Fiscally liberal politicians are furiously trying to pound out the dents in their reputations.  Their unified complaint in the post-Trump tax reform world has been that budgets in traditionally Democratic states (i.e. blue states) would be sunk.  Data shows just the opposite.

Earlier this month California Governor Gavin Newsom introduced a revised $213 billion budget that includes a $21.5 billion surplus – 2% larger than his January projection.

Earlier this month Illinois reported that April individual and corporate tax revenues exceeded internal forecasts by $1.5 billion – a figure that will eliminate most of the fiscal year’s budget gap.

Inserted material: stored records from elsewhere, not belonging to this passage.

Relaxed structures: amorphous Ge26Se45S18Te11

A learned potential made each cell by melting and quenching, and DFT then relaxed it at 0 K.

A cell of the glass, with its volume free (26 Ge, 18 S, 45 Se and 11 Te atoms), relaxed in r2SCAN+rVV10:
100
Lattice="14.4994 0 0 0 14.4994 0 0 0 14.4994" pbc="T T T"
S 1.975 8.324 0.405
Se 8.708 2.827 0.726
Ge 10.695 9.266 0.687
S 7.327 12.175 0.872
Te 4.982 1.03 1.12
Ge 14.131 3.224 1.051
Se 14.428 5.558 1.421
Ge 5.497 11.077 1.559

Last month The Pew Charitable Trusts reported that tax revenues in 41 states have hit inflation-adjusted records.  Revenue is 29.1% above its pre-recession peak in California, 18.2% in New York and 17.6% in Connecticut.  While liberal politicians point to the increased taxes in these states on those earning high incomes conservative politicians counter with the increased revenue statistics in states with no income tax such as Washington (26.6%), Tennessee (15.9%) and Texas (14.6%).

So what to do with found money?  Smart policy would be to promote job growth.  Maybe something like trying to land Amazon’s HQ2 (instead of driving them away…way to go NYC).  Maybe pay a dividend to individuals in the form of tax cuts.  Unfortunately if history is a guide the fiscal liberals will flush away the money.  They’ll demonize businesses and drive them to tax-friendly states so that the increased tax revenues can be “invested” in public sector unions.